In making the announcement, CPSC Chairman Inez Tenenbaum said the staff had reviewed hundreds of test reports submitted by interested parties and concluded that most textile products are manufactured using processes that do not introduce lead or result in an end product that would exceed the CPSIA lead limits. The blanket exemption does not apply to all products that may be altered by dyeing or printing, but the commission said the exemption could apply in most circumstances. Specific guidelines for those processes will be outlined in a forthcoming Federal Register notice.
A notice published by CPSC on its website listed the following exempt textile fiber products:
• natural fibers - cotton, silk, wool, hemp, flax, ramie, linen, jute, kenaf, bamboo, coir, sisal, kapok, alpaca, llama, mohair, cashmere, angora, camel, horse, yak, vicuna, qiviut and guanaco.
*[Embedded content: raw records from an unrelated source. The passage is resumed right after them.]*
First-principles data

lanthanum palladium platinum silicide La3Pd4Pt2Si6 [P4mm] by r²SCAN → theoretical band gap 0.00 eV
Ni2Ru intermetallic [C2/m] by r²SCAN → Ni 3d partial density of states at the Fermi level per eV per Ni atom 1.04, Ru 4d partial density of states at the Fermi level per eV per Ru atom 1.06
YCuIn [P-62m] by r²SCAN → imaginary part of the interband dielectric function at 0.5 eV 24, imaginary part of the interband dielectric function at 0.75 eV 44, imaginary part of the interband dielectric function at 1 eV 35, imaginary part of the interband dielectric function at 1.25 eV 31, imaginary part of the interband dielectric function at 1.5 eV 28, imaginary part of the interband dielectric function at 2 eV 17
C30H22N2S6 [P-1] by r2SCAN+rVV10 → electron occupation of the 3p subshell per sulfur atom 4.0, VBM-referenced center of mass of the occupied S 3p partial DOS -3.14 eV
calcium indium phosphide Ca3InP [C2/m] by r2SCAN+rVV10 → absorption cross section per unit volume of a small sphere in water from 400 to 700 nm 20 μm²/μm³, absorption cross section per unit volume of a small sphere in water from 700 to 1350 nm 6.8 μm²/μm³
Li3Sc2PuSe6 [C2/m] by r²SCAN → V/N 21.9 Å³ per atom
Ba6Au3Ge [P21/m] by r²SCAN → electron occupation of the 5p subshell per barium atom 6.0, occupied Ba 5p band centre relative to EF -14.39 eV, electron occupation of the 5d subshell per gold atom 9.9, occupied Au 5d band centre relative to EF -4.80 eV, electron occupation of the 4s subshell per germanium atom 1.8, occupied Ge 4s band centre relative to EF -7.23 eV
VW2Mo [F-43m] by r²SCAN → unscreened Drude plasma energy 7.13 eV, lowest bulk plasmon energy 10.95 eV, quasi-static Q_LSPR (−ε1/ε2) at 633 nm 0.06, αs (opaque sample) 36 %, daylight transmission at 10 nm thickness 18 %, average imaginary part of the interband relative permittivity (800–2500 nm) 33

At the GW (G₀W₀@PBE) level, lonsdaleite (C) (P63/mmc) (-0.8% biaxial strain in the (0001) plane) shows a calculated VBM–CBM gap of 4.5 eV. As measured, unstrained C (diamond, Fd-3m) has a band gap of 5.47 eV. According to HSE06, CSn₂N₄ (#6) has a calculated VBM–CBM gap of 1.0 eV. At the AM05 level, TaNi₂ (#139) shows a calculated VBM–CBM gap of 0.0 eV. At the r2SCAN level, La2Au2GeIn (P3m1) (+3% uniaxial strain along [1-100], other dimensions held) shows a calculated VBM–CBM gap of 0.0 eV.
Computed values

r²SCAN gives Bi2SbAsS6Se2 in P1 (at the lattice parameters of In2SbAsS6Se2) a hole eff. mass (directional harmonic avg.) of 0.702 m₀. r²SCAN gives Al2SSe2 in I41md (at 2 GPa) a hole eff. mass (directional harmonic avg.) of 0.502 m₀.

DFT results

According to HSEsol, Ti4S5TeSe2 (Cm) (in the Sn4S5TeSe2 lattice) (remark: doubtful: a control may not isolate what it is meant to, or may not be quite as described) has a calculated min. direct gap of 0.626 eV.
Simulation summary

Q: What does r2SCAN+U give for Be2CoF6 (space group C2/c)?
A: The heat of formation is -3.11 eV atom⁻¹.

Q: What does r2SCAN+rVV10 give for LiNd₂RbSe₄ (space group Cmcm, #63)?
A: The heat of formation is -1.98 eV atom⁻¹.

Q: What does r2SCAN give for HfMoN₄Rb₂ (space group I4̄, #82)?
A: The heat of formation is -0.93 eV atom⁻¹.

Q: What does r2SCAN give for FeIr₉Sc₂ (space group P4/mmm, #123)?
A: The heat of formation is -0.47 eV atom⁻¹.

Task: estimate the r2SCAN+rVV10 result for BiNd₃S₈Tl₄ (space group R3̄m, #166).
Answer: heat of formation -1.39 eV atom⁻¹

Q: What does r2SCAN give for AcGaO₃ (space group Pm3̄m, #221)?
A: The heat of formation is -2.96 eV atom⁻¹.

Q: What does r2SCAN give for Mg₃Rh₂Sr (space group P6/mmm, #191)?
A: The heat of formation is -0.35 eV atom⁻¹.

Task: estimate the r2SCAN result for PdPt₂Pu (space group P4/mmm, #123).
Answer: heat of formation -0.86 eV atom⁻¹

Task: estimate the r2SCAN result for NbTi₂ (space group Pmmn, #59).
Answer: heat of formation 0.08 eV atom⁻¹

Task: estimate the r2SCAN result for As₃InLa₂Ni₄ (space group P4̄m2, #115).
Answer: heat of formation -0.80 eV atom⁻¹

Task: estimate the r2SCAN result for CaCo₂Ga₂ (space group P4/nmm, #129).
Answer: heat of formation -0.15 eV atom⁻¹

Q: What does r2SCAN give for Hf2TiNi3PdAs4 (space group Pm)?
A: The heat of formation is -0.79 eV atom⁻¹.

Task: estimate the r2SCAN result for Pt6Zn5In (space group Immm).
Answer: heat of formation -0.60 eV atom⁻¹

Q: What does r2SCAN give for Rh5Ir (space group C2/m)?
A: The heat of formation is -0.01 eV atom⁻¹.

Task: estimate the r2SCAN result for HgNa₅S₃ (space group C2/c, #15).
Answer: heat of formation -1.04 eV atom⁻¹

Task: estimate the r2SCAN result for La2CoRh3As4 (space group P-4m2).
Answer: heat of formation -0.98 eV atom⁻¹

Task: estimate the r2SCAN result for In₈Mg₃Sr₃ (space group Immm, #71).
Answer: heat of formation -0.44 eV atom⁻¹

Q: What does r2SCAN give for Fe₃Pd₂Rh (space group Cmmm, #65)?
A: The heat of formation is -0.12 eV atom⁻¹.

Task: estimate the r2SCAN result for Mg2Mn12P7 (space group P-6).
Answer: heat of formation -0.55 eV atom⁻¹

Task: estimate the r2SCAN result for CrPt₃V (space group C2/c, #15).
Answer: heat of formation -0.50 eV atom⁻¹

Task: estimate the r2SCAN+rVV10 result for BiGeS₄Tl (space group P2₁/c, #14).
Answer: heat of formation -0.48 eV atom⁻¹

Q: What does r2SCAN give for Au₄PtY₅ (space group P4/mmm, #123)?
A: The heat of formation is -0.99 eV atom⁻¹.

Q: What does r2SCAN+rVV10 give for LaAsSe (space group Pnma)?
A: The heat of formation is -1.80 eV atom⁻¹.

Task: estimate the r2SCAN result for RhPd2Al3 (space group P-3m1).
Answer: heat of formation -0.94 eV atom⁻¹

Q: What does r2SCAN+rVV10 give for Cs₃LaSe₆Y₂ (space group C2/m, #12)?
A: The heat of formation is -2.06 eV atom⁻¹.

Q: What does r2SCAN give for Au₇Sc₂Zn₁₂ (space group P3̄, #147)?
A: The heat of formation is -0.32 eV atom⁻¹.

Q: What does r2SCAN give for 2H-CuInO₂ (space group P6₃/mmc, #194)?
A: The heat of formation is -1.33 eV atom⁻¹.

Task: estimate the r2SCAN result for Ag₅BrCl₅ (space group C2/m, #12).
Answer: heat of formation -0.59 eV atom⁻¹

Q: What does r2SCAN+rVV10 give for C₆H₈CdN₁₀O₂ (space group Fdd2, #43)?
A: The heat of formation is -0.16 eV atom⁻¹.

Task: estimate the r2SCAN result for CoNi (space group C2/m, #12).
Answer: heat of formation 0.01 eV atom⁻¹

Q: What does r2SCAN give for AlGaSnTa₅ (space group Fmmm, #69)?
A: The heat of formation is -0.23 eV atom⁻¹.

Q: What does r2SCAN give for Al₃Co₃Si (space group R3̄m, #166)?
A: The heat of formation is -0.41 eV atom⁻¹.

At the MACE-MPA-0 (machine-learned potential) level, Au10SnBi (C2) shows a Hill shear modulus of 9.63 GPa and a modulus of elasticity (Hill average) of 28.02 GPa.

Calculated properties

Calculations on the (103) V3Au2 surface in I4/mmm, No. 139 (outermost layer a half-occupied layer of V, subsurface V and Au) with r²SCAN yield a sphere-integrated magnetisation of the outermost vanadium atoms of 1.57 μ_B.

• manufactured fibers - rayon, nylon, lyocell, acetate triacetate, rubber, polyester, olefin, nylon, acrylic, aramid, azion and spandex.
Components of apparel products such as buttons, snaps, zippers, trim and fasteners are not exempt.
Tenenbaum said this determination does not address every issue of every manufacturer using these kinds of materials, and the commission will take action on component testing in the future to clarify what is required of products made up of some component materials.